**/**** Image B Sound C-
starring Katharine Hepburn, Joan Bennett, Paul Lukas, Edna May Oliver
screenplay by Sarah Y. Mason & Victor Heerman, based on the novel by Louisa May Alcott
directed by George Cukor
by Walter Chaw A scant six years after The Jazz Singer introduced talking to the motion picture, George Cukor's Little Women came to the screen with the awkwardness of a foundling art form (silent-picture burlesque and stage melodrama) in tow. It's extremely difficult to view the film unjaundiced by a modern opinion of performance, script, and direction: Although the adapted screenplay by Sarah Y. Mason and Victor Heerman won an Oscar that year, Little Women is impossibly dated and difficult to swallow. Part of the problem is the casting of actresses (each one at least a decade too old for her role), whose performances are such sweeping caricatures that it takes some effort to remind oneself that they were once acceptable simulacrums of reality.
Or perhaps the fault lies not with the era in which the film was made, but earlier in the creative process, with Louisa May Alcott's Austen-esque examination of the plight of four sisters left with their indomitable "Marmee" (Spring Byington) while daddy's away at war. Their struggles, which range from the attentions of fine young gentlemen to withering illness, take on the hue of a cozy illusion of domesticity only achieved in our time by Martha Stewart or other delusional sociopaths with the time and money to be free of real-life concerns such as war, angry creditors, and spending holidays with the in-laws. Indeed, when one contemplates Gillian Armstrong's 1994 version of Little Women, the question arises as to whether Alcott's novel can ever be twisted to resemble something other than a twee fantasy of frictionless sorority and romantic deaths as scant diversion from the carnage of the Civil War.
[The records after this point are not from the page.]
Calculated properties

At the DFT (r2SCAN) level, stannite Cu₂HgGeTe₄ (space group I4̄2m) shows a mean atomic volume of 28.7 Å3/atom.

At the PET-MAD-S 1.6 (machine-learned potential) level, SrCa₂Ir (space group Cmcm) shows a mean atomic volume of 31.0 Å3/atom.

According to DFT (PBEsol), Ni₃PdB₂ (space group Pm) has a mean atomic volume of 9.9 Å3/atom.

According to DFT (PBEsol), ZrNb7Ni (space group Imm2) has a mean atomic volume of 17.2 Å3/atom.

Calculated properties

r2SCAN-D4//ωB97X-D3(BJ) predicts that the gas-phase ion-pair formation e⁻ + SnEt4 → SnEt3⁺ + C2H5⁻ + e⁻ (remark: not checked against measurements) has a thermochemical onset at 0 K of 9.05 eV.

r2SCAN-D4//ωB97X-D3(BJ) predicts that the gas-phase ion-pair formation e⁻ + InCl(NMe2) → In(NMe2)⁺ + Cl⁻ + e⁻ (remark: not checked against measurements) has a thermochemical onset at 0 K of 5.84 eV.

With r2SCAN-D4//ωB97X-D3(BJ), we obtain for the gas-phase dissociation Si(OMe)2(OEt) → Si(OMe)(OEt) + OCH3 (remark: not checked against measurements) a 0 K bond dissociation energy of 2.89 eV.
Q: What does DFT-r2SCAN give for a near-interface dangling-bond defect on a Si atom bonded to three other Si atoms, in Al-doped HfO2/SiO2 on (001) silicon (0.7 Å deep in Si, interface 4, bottom Si(001)/SiO2 interface) (remark: one site in one model; one charge is only metastable; the same calculation in HSE06 failed its lab check)?
A: The ε(+1/0) − E_VBM, Si is -0.15 eV.

Q: What does TASK give for a Si dangling bond (backed by three Si, a model of the Pb1 centre) with B in place of the Si near the interface of Si4O5N2 on Si(001) (d_int = 1.1 Å (in Si, from interface #2)) (remark: one site in one model; the same calculation in HSE06 missed its lab check)?
A: The ε(0/-1) − E_VBM, Si is 0.94 eV.

Q: What does TASK give for a Si dangling bond (backed by three Si, a model of the Pb1 centre) with N in place of the Si near the interface of SiO2 on Si(001) (d_int = 0.7 Å (in Si, from interface #2)) (remark: one site in one model; one charge is only metastable; the same calculation in HSE06 missed its lab check)?
A: The ε(0/-2) − E_VBM, Si is 1.47 eV.

Q: What does DFT-r2SCAN give for an O vacancy with added H near the HfO2/Si(001) interface (0.3 Å into the amorphous HfO2 from interface 1, the upper (001) face of Si against HfO2) (remark: one site in one model; a metastable level in HSE06; the same calculation in HSE06 missed its lab check)?
A: The ε(0/-1) − E_VBM, Si is 0.39 eV.

Task: estimate the TASK result for an O vacancy near the interface of Hf0.5Zr0.5O2/SiO2 on Si(001) (4.7 Å into the amorphous Hf0.5Zr0.5O2 from interface 3, the second interface of SiO2 with Hf0.5Zr0.5O2, at a site bonded to 2 Hf + 1 Zr) (remark: one site in one model; a metastable level in HSE06; the glass itself may hold the carrier; includes a wider rearrangement of the stack; not converged with the cell's size; a lower structure may be missing; the same calculation in HSE06 missed its lab check).
Answer: ε(+2/+1) − E_VBM, Si 0.88 eV

Q: What does HISS give for interstitial H in the Si3N4/Si(001) interface region (depth 1.0 Å in Si (interface 1), bonded to 1 N in charge state +1 and to 1 Si in charge state -1) (remark: one site in one model; a metastable level in HSE06; the same calculation in HSE06 missed its lab check)?
A: The ε(+1/0) − E_VBM, Si is 1.27 eV and the ε(0/-1) − E_VBM, Si is 0.84 eV.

{"formula": "SrAl2Te4", "case": "slab cut parallel to the (100) plane, thickness: approx. 12 Å, indexing: ordered cell, substitution: S for outermost Te", "xc": "HSEsol", "ionization energy [eV]": 5.80}
{"formula": "Pb2Cd2SnSe5", "sg": "R-3m", "case": "(11-20) surface, 8.4 Å film", "xc": "TASK", "ionization energy [eV]": 4.70}
{"formula": "BaAl2S4", "case": "slab cut parallel to the (100) plane, slab thickness of about 8 Å, surface indexed in the ordered cell", "xc": "PBEsol", "ionization energy [eV]": 6.29}
{"formula": "AgZnGaS3 (010) surface", "sg": "Cm", "case": "film thickness 7.6 Å", "xc": "HISS", "ionization energy [eV]": 7.03}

Computed values

| Formula | Symmetry | Case | Theory | Remark | Formation energy E_f [eV] |
|---|---|---|---|---|---|
| As2 Mg1 Ni4 | P42/mnm | Va_As^0 defect, 28-atom cell, from the pure elements | HSE06 | doubtful: it includes the strain energy of another functional's geometry | 2.0 |
| Ge1 Si1 Sn2 | P63mc | Ge_Si^0 defect, 32-atom cell, from the pure elements | r2SCAN | - | -0.3 |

Simulation summary

In experiments on the (111) surface of Cu (Fm-3m), the work function is 4.94 eV (fcc, single crystal, (111) face, photoemission).
Q: What does PBEsol give for the (111) facet of copper (Cu) (Fm-3m, no. 225) (non-reconstructed) (remark: not checked against measurements)?
A: The work function φ is 4.92 eV.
{"compound": "NH* → H* + N* on Ru(10-15)", "method": "RPBE//rev-vdW-DF2", "remark": "not checked against measurements", "reaction energy (each species adsorbed separately) [eV]": -0.24}
{"compound": "bond scission of adsorbed CH2CH(CH2)O that gives CH2CHCH2* and O* on molybdenum (111)", "method": "rev-vdW-DF2", "remark": "not checked against measurements", "reaction energy (each species adsorbed separately) [eV]": -1.24}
[HSE06] BiLaO3 (Pnma): computed minimum direct band gap = 2.31 eV, bandgap calculated with spin–orbit coupling (SOC) = 1.24 eV, D_calc = 8.00 g/cm³, energy relative to the most stable decomposition products = 165 meV/atom
[HSE06] ordered Ge0.2Si0.8C (P2_1): computed minimum direct band gap = 3.39 eV, bandgap calculated with spin–orbit coupling (SOC) = 3.22 eV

{"compound": "near-interfacial oxygen vacancy in the Al2O3/Al0.25Ga0.75N(0001) system", "system": "amorphous Al2O3 on Al0.25Ga0.75N(000-1) (N face), interface no. 2, 4.7 Å from the interface into the Al2O3, site with 3 Al nearest neighbours", "method": "hybrid DFT (HSE06)", "remark": "one site in one model; shallow levels aren't counted; a lower structure may be missing", "preferred charge state in the p-type limit (Fermi level at the Al0.25Ga0.75N VBM) [e]": 2, "q(EF = E_CBM), Al0.25Ga0.75N [e]": 0.00}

crystal; system; method; remark; average distance from La to its nearest neighbors [Å]; minimum nearest-neighbor bond length d_min of La [Å]; largest distance from La to a nearest neighbor [Å]; displacement of the La atom from its ideal lattice site [Å]; average nearest-neighbor distance of the replaced atom in the undoped crystal [Å]
ZnO (hexagonal, P63mc) with 6.25% La occupancy on the Zn site (2.6×10²¹ cm⁻³); ordered neutral dopants, r2SCAN lattice parameters of the pristine host, site symmetry 3m; r2SCAN; not checked against measurements; 2.230; 2.215; 2.275; 0.05; 1.973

At the least, this discussion of Little Women surfaces in a similarly turbulent time in American history when butchery again finds itself on our shores--and how ironic that it should, since there is possibly no more innocuous or edgeless a whimsy than Little Women.
A discussion of Cukor's film, then, can take one of several directions. It can be a brief chat detailing the numerous collaborations between Katharine Hepburn and Cukor (Little Women is the second of ten collaborations in a relationship that saw its zenith at The Philadelphia Story), an unkind recounting of the film's datedness, or a social examination of Victorian domestic gender fantasies that undoubtedly influenced Martha Van Rensselaer's turn-of-the-century "science of home economics" movement. In the interest of brevity, and to the relief of all involved, allow me to content myself with concentrating on the film while allowing that there is a very good reason why Little Women has been brought to the screen five times, to the television four more, and as a TV series another three. I strongly suspect that should the reason ever be properly elucidated, therein would also be revealed Martha Stewart's evil manifesto for world dominance through hijacked illusions of privilege.
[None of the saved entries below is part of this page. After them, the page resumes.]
{"compound": "germanium (Ge)", "space_group": "Fd-3m, #227", "system": "Pb substituting for Ge at an intrinsic stacking fault (ISF) on (111), charge state 0, relative to its bulk site", "method": "PBEsol on rescaled r2SCAN geometries (VASP)", "remark": "not checked against measurements", "segregation energy in a hexagonally stacked layer 0.4 Å from the fault centre [eV]": -0.047, "segregation energy in a hexagonally stacked layer 2.9 Å from the fault centre [eV]": -0.037}
{"compound": "silicon carbide (SiC)", "space_group": "F-43m, #216", "system": "Sc substituting for Si at an intrinsic stacking fault (ISF) on (111), charge state -1, relative to its bulk site on the lower-energy side of the polar fault", "method": "r2SCAN (VASP)", "remark": "not checked against measurements; uncertain by about 0.01 eV from the potential step across the fault", "E_seg (hexagonal stacking, 0.3 Å from the fault midplane toward the cation face) [eV]": -0.153, "site energy at 2.2 Å from the fault center toward the anion face (hexagonal stacking) [eV]": -0.014, "relative energy of the site with local cubic stacking 2.8 Å from the fault midplane on the cation-face side [eV]": -0.040, "relative energy of the site in a cubic-stacked layer 4.7 Å from the fault centre towards the anion-terminated face [eV]": -0.018, "relative energy of the site in a cubic-stacked layer 12.3 Å from the fault centre towards the anion-terminated face [eV]": -0.001}
{"compound": "Al", "space_group": "Fm-3m", "system": "Te on Al's site at the coherent twin boundary on (111), relative to its site in the bulk", "method": "RPBE on rescaled r2SCAN geometries (VASP)", "remark": "not checked against measurements", "segregation energy in a hexagonally stacked layer 0.0 Å from the fault centre [eV]": -0.123, "site energy ΔE in a cubic (ABC) stacking environment, 2.3 Å from the central plane of the planar defect [eV]": -0.058}
{"compound": "gallium phosphide (GaP)", "space_group": "F-43m, #216", "system": "V_P at the coherent (111) twin interface, polar rotation twin boundary, defect charge +1, with respect to the same defect in the bulk on the lower-energy side", "method": "HSE06 on r2SCAN geometries (VASP)", "remark": "not checked against measurements; uncertain by about 0.005 eV from the potential step across the fault", "E_seg (hexagonal stacking, 1.2 Å from the fault midplane toward the cation face) [eV]": -0.017, "relative energy of the site in a cubic-stacked layer 2.0 Å from the fault centre towards the anion-terminated face [eV]": -0.051}
{"compound": "silicon (Si)", "space_group": "Fd-3m, #227", "system": "B_Si at the ESF on the (111) plane, charge state 0, carrier included as in heavily doped material, relative to the bulk site", "method": "PBEsol on rescaled r2SCAN geometries (VASP)", "remark": "not checked against measurements", "site energy ΔE in a cubic (ABC) stacking environment, 1.2 Å from the central plane of the planar defect [eV]": -0.039, "segregation energy in a hexagonally stacked layer 2.0 Å from the fault centre [eV]": -0.011}
{"compound": "gallium arsenide (GaAs)", "space_group": "F-43m, #216", "system": "Al substituting for Ga at an intrinsic stacking fault (ISF) on (111), charge state 0, relative to its bulk site", "method": "PBEsol on rescaled r2SCAN geometries (VASP)", "remark": "not checked against measurements", "E_seg (hexagonal stacking, 0.4 Å from the fault midplane toward the cation face) [eV]": -0.013, "site energy at 2.9 Å from the fault center toward the anion face (hexagonal stacking) [eV]": -0.005}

Jo (Hepburn) is the second-oldest sister of four. A tomboy, an iconoclast, a writer for the unfortunately-named periodical THE SPREAD EAGLE, Jo is closest in age to the eldest Meg and resents it terribly when Meg agrees to marry dull Mr. Brooke (John Lodge). They have been taught to develop their intellect and moral fortitude, as was subversively fashionable for the time (the resolution that became the fifteenth amendment (allowing black people the vote) was drafted in the same year (1868) as Alcott's novel, paving the way for women's suffrage), and though youngest Amy (Joan Bennett) wishes to marry rich, and sickest Beth (Jean Parker) moons around waiting to become a tragic counterpoint, Jo has taken the feminist message to heart. As played by Hepburn, there can be no mistaking the "mannishness" of the character--in case you're not certain, there are no fewer than a dozen lines dedicated to driving the same point home. If her lusty swagger and deep-timbred elocution fail to clue you into Jo's uniqueness, the girl even makes the magi's sacrifice of selling her hair to a wig-maker to finance Marmee's visit to their injured father. What is most destructive, however, is the unchallenged implication that for Jo to be truly equal to a man in her achievements, she must first disguise all about her that is Woman.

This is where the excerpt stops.